Pepe has benefitted for the same reason, it is more difficult to gang up on the Ivorian with Smith Rowe often available for a pass inside of him. Smith Rowe is also very good at filling in on the flanks when Saka or Pepe move inside. That partially explains why Pepe has looked effective on both the left and right flanks of late.
The introduction of Thomas Partey into the midfield has also made a marked difference with his ability to spread play to the flanks. Simply, this has enabled Pepe to take up more threatening positions more regularly. Below are Pepe’s heatmaps from games against Aston Villa and Everton (where he was a second half substitute) before Christmas. In these matches, where he was less effective, he spent more time glued to the touchline, where his influence is reduced.
Now look at his last three heatmaps below. He drifts in field far more regularly, which makes it more difficult for opponents to pick him up and also puts him into positions where he can be more dangerous. Pepe made his name as a counterattacking inside forward at Lille. His success there was not built on dribbling past banks of defenders, it was built on quickly breaking into central spaces with out to in runs.
Mo Salah hasn’t scored over twenty goals for four consecutive seasons by playing on the touchline. Robert Pires wasn’t the oil in the Arsenal engine because he was stood next to the Highbury ball boys. Arsenal have found a way to get Pepe into positions where he can be more dangerous more often.
Whether his improved engagement levels are a result of playing in a more fluid attacking outfit or whether they were down to some personal soul searching is open to debate. However, it is fair to say that a rising attacking tide has lifted this particular boat. For now, of course.

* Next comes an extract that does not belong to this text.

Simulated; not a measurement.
{"formula": "RbHg2AlSe4", "space_group": "I222", "property": "refractive index and optical absorption", "method": {"name": "r²SCAN+rVV10 by independent particles, moved to HSE06's gap, without excitons, local fields, phonons or spin–orbit coupling", "program": "dft", "known_error": "In our tests on 54 crystals with direct gaps over 1.2 eV, it missed the refractive index measured below the gap by 3% on average, while Abbe numbers were about a quarter too high, and absorption near the edge was often only half the measured."}, "notes": ["If p, d or f levels of Hg form a band edge, spin–orbit coupling mixes them, which can brighten a weak or forbidden transition, though not one that parity forbids, and can shrink the spread between polarisations.", "The onsets share the error of HSE06's gap. In our tests on 150 semiconductors to which it gave 1 to 4 eV, HSE06 missed the measured gap by 0.3 eV on average, and was up to about 1 eV too narrow in ionic ones.", "The remaining notes are on the crystal's structure and ground state.", "The gap in r²SCAN+rVV10 is typically 20 to 30% too narrow, by our tests."], "caution": "Some of these results are doubtful; see the notes after them.", "structure": {"cell": {"a": 6.712, "b": 8.061, "c": 8.749}, "sites": [["Rb", "2a", 0, 0, 0], ["Hg", "4j", 0, 0.5, 0.1783], ["Al", "2c", 0, 0, 0.5], ["Se", "8k", 0.2011, 0.1807, 0.3454]], "relaxed_in": "r²SCAN+rVV10", "starting_structure": "a calculated one from the Alexandria database"}, "values": {"refractive_index_at_long_wavelengths": 2.41, "electronic_permittivity": 5.81, "refractive_index_at_589_nm": 2.61, "refractive_index_at_589_nm_by_polarisation": {"along a": 2.86, "along b": 2.62, "along c": 2.31}, "birefringence_at_long_wavelengths": 0.451, "birefringence_at_589_nm": 0.55, "abbe_number": null, "onset_of_direct_absorption_at_1_per_μm_eV": 2.64, "onset_above_band_gap_eV": 0.6, "onset_of_direct_absorption_at_10_per_μm_eV": 3.28, "direct_absorption_at_589_nm_per_μm": 0, "efficiency_of_an_ideal_solar_cell_0.5_μm_thick_by_direct_absorption_percent": 10.0}, "ground_state": {"method": "r²SCAN+rVV10", "program": "dft", "energy_above_hull_meV_per_atom": 23, "magnetic_order": "none"}, "notes_on_the_results": {"notes": ["Every transition is moved up by 0.58 eV, which makes the least direct gap 2.27 eV, as in HSE06. The band gap in HSE06 is 2.05 eV, and without phonons nothing is absorbed between the two.", "The transition across r²SCAN+rVV10's least direct gap, at Γ, is weak: its Kane energy 2|p|²/m is 0.99 eV, as a mean over polarisations (0.52 along a, 0.00 along b and 2.5 along c). That is summed over the 2 transitions within about 0.03 eV of the lowest. The first transition at that point whose mean Kane energy is 1 eV or more lies 0.43 eV higher.", "Direct absorption that is under 1 per μm, but can still matter in a thick piece, begins at the least direct gap of 2.27 eV.", "Some polarisation reaches 1 per μm at 2.31 eV, and at 2.97 eV all of them do, a spread of 0.66 eV. By axis, it is first reached at 2.97 eV along a, 2.71 eV along b and 2.31 eV along c.", "Up to 9 eV, the mean ε₂, smoothed by 0.1 eV, has peaks of 8.3 at 4.7 eV and 8.5 at 5.7 eV.", "The mean index rises by 0.1874 from 656 to 486 nm, for an Abbe number of 8.6, which doesn't count, since the crystal absorbs at or near those wavelengths.", "Sunlight (AM1.5G) offers 13.6 mA/cm² above the band gap of 2.05 eV, of which a film 500 nm thick on a mirror, with no reflection at its front, absorbs 6.3 by direct transitions. With only the radiative loss of a perfect absorber with that gap, a film's efficiency would be 10.0%.", "Spin–orbit coupling, which is left out, narrows the least direct gap by 0.08 eV, and may move the onsets by as much."]}, "run_times": {"this_property": ["HSE06 single point with band energies (8 atoms, 4×4×4 k-mesh, bands at 1 k-point): 19 s on 16 vCPUs (Intel Xeon).", "r²SCAN+rVV10 single point with independent-particle optics (8 atoms, 96 k-points, 48-point k-mesh for the optics, 101 bands, k·p interpolation between the k-points): 80 s on 4 vCPUs (Intel Xeon).", "r²SCAN+rVV10 single point with independent-particle optics (8 atoms, 96 k-points, 1 k-point for the optics, 16 empty bands): 58 s on 4 vCPUs (Intel Xeon).", "Together these used 14 vCPU-minutes."]}}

Arsenal haven’t played in this style for a long period yet. Opponents will be collecting more data and will look more closely at the likes of Saka, Smith Rowe and, in light of his recent form, Pepe too. I would wager that Dean Smith is showing his players plenty of clips from Pepe’s last three performances as they try to conjure up a way to nullify his influence on Saturday.
That is the Ivorian’s next challenge- to respond to the response. We know he has match winning moments in him but his concentration and engagement levels must hold. He has to continue to build on the fundamentals, perform to a six or seven out of ten level each week and the moments of inspiration will take care of themselves.